SELECTED PASSAGE >>

Start of Block

Grid[Partition[AlternateGeneralT[4, #] & /@ Range[12], 4], 
 Frame -> All]

Yield the same triangles

Number Triangles

Thank you Wolfram Community Moderation Team, for showing me a little bit of respect.

Conclusion

To reiterate my points:

  • What is the Mathematica Algorithm?
  • Why is Mathematica going so slow?
  • Can we change the Mma Source Code to use one of my definitions or something similar?
  • Why aren't any of the triangles above already in OEIS?
  • Is this reduction known?

I find the discovery enjoyable, and look forward to finding out just why it works this way. More work ahead . . .

Next, I'm going back to physics research, where I apply these triangles of numbers to perturbation calculations of planetary motion. Furthermore, I have another idea for applying series inversion to make it easy to compute integrals along Rotational Energy Surfaces.

POSTED BY: Brad Klee

I can comment on the speed issue, or, more accurately, on the lack of prior comment about the speed issue. This is the sort of thing we are able to investigate in principle, but it absolutely requires clear concise examples. What I see is code from a few posts, some of it seemingly special-case for certain series (I'm not sure, but that's what it looks like), some definitions that seem incomplete. It's quite difficult to dive into this, even if the code produces nice graphics and shows good speed. In particular, a small example that compares two methods, where neither is special-cased for a particular series, would be a minimal requirement.

End of Block

ACTION ITEM >> Please look at the forum excerpt on number triangles and state what kind of calculations the triangles of numbers are applied to in the physics research it mentions.

PROVIDED MATERIAL >>
Start of Block

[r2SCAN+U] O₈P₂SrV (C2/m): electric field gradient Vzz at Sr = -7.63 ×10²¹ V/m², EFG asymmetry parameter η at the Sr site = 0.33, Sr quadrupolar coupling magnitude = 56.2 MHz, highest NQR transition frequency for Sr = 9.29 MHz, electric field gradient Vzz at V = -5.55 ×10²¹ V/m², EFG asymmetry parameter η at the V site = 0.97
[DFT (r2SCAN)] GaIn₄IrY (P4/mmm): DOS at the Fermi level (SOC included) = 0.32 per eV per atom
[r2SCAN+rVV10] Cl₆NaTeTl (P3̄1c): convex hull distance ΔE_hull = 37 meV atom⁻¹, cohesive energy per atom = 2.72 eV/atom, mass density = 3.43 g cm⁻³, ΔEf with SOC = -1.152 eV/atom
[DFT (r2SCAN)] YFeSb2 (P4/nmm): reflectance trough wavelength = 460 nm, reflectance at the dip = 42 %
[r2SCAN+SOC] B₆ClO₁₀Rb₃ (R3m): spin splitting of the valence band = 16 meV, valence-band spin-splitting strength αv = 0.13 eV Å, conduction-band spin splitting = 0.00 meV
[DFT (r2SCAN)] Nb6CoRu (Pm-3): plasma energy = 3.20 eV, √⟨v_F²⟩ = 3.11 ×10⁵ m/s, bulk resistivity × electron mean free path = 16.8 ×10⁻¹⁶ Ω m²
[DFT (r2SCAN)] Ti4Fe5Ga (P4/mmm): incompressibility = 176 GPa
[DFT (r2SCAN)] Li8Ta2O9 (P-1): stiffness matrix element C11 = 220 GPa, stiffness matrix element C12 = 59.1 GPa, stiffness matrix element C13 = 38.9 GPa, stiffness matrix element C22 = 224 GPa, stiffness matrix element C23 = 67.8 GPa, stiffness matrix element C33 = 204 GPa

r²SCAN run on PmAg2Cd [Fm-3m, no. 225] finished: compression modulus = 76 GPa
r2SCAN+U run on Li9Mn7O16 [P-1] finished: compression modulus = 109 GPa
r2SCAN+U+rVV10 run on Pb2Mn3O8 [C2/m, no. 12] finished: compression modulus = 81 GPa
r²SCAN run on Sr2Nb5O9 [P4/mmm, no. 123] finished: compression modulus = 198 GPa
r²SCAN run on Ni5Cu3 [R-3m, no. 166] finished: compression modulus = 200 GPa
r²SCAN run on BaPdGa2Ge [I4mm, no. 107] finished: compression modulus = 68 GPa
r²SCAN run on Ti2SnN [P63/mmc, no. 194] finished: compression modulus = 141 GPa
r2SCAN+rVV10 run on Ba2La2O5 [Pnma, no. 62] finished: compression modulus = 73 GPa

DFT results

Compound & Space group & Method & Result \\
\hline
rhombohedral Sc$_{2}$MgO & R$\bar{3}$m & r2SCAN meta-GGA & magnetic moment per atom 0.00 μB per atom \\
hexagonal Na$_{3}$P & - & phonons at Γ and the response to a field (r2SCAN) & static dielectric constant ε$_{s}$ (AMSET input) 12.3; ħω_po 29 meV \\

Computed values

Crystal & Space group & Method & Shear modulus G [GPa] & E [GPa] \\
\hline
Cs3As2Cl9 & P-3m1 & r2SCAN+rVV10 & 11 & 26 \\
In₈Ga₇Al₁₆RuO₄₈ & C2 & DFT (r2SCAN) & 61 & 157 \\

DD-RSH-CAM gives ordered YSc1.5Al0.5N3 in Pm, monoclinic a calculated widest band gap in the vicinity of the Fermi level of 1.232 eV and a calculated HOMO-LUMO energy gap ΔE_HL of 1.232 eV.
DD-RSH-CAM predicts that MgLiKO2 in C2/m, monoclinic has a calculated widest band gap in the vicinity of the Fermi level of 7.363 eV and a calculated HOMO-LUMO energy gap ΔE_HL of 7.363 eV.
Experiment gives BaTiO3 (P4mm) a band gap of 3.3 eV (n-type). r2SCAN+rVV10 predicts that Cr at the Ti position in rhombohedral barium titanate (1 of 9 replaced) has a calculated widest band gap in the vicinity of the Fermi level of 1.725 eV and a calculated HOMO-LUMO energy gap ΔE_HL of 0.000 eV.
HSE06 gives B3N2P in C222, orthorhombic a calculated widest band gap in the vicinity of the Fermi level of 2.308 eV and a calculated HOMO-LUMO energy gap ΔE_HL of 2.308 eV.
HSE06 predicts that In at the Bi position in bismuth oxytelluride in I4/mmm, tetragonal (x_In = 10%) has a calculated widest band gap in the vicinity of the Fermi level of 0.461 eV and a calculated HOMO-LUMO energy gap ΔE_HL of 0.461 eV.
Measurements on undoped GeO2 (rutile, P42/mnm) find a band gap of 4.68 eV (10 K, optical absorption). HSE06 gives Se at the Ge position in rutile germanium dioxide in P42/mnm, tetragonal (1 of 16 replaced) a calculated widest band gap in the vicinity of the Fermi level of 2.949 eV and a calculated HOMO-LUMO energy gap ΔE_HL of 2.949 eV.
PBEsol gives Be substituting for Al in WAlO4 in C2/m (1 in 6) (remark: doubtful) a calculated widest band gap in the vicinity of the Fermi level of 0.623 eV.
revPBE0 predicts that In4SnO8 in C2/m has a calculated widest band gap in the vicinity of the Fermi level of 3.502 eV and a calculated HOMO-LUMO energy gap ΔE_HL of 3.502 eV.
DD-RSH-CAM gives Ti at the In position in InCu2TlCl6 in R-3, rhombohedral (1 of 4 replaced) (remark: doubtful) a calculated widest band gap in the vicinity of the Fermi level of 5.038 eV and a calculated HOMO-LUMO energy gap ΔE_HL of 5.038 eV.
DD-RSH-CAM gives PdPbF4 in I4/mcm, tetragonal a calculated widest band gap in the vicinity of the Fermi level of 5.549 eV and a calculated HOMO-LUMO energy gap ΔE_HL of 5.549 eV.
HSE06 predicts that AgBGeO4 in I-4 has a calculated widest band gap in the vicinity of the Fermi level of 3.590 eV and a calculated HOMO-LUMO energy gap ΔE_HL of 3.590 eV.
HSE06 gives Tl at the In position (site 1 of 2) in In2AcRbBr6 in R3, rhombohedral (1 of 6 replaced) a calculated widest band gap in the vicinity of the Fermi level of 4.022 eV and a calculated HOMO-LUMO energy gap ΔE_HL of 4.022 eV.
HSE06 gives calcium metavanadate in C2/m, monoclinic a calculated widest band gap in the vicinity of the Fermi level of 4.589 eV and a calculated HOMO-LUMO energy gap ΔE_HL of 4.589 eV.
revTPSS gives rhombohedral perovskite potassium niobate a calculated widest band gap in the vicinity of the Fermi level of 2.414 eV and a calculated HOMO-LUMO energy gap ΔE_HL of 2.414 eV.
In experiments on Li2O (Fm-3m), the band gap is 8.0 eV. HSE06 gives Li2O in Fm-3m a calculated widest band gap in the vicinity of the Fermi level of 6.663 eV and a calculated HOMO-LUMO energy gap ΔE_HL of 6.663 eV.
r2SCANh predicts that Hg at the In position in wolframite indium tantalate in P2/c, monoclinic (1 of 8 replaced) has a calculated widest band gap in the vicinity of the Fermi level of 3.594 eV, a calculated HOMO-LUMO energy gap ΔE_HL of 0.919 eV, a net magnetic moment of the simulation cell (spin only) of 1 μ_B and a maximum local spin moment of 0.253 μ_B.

End of Block

ANSWER TO THIS TASK >> Perturbation calculations of planetary motion.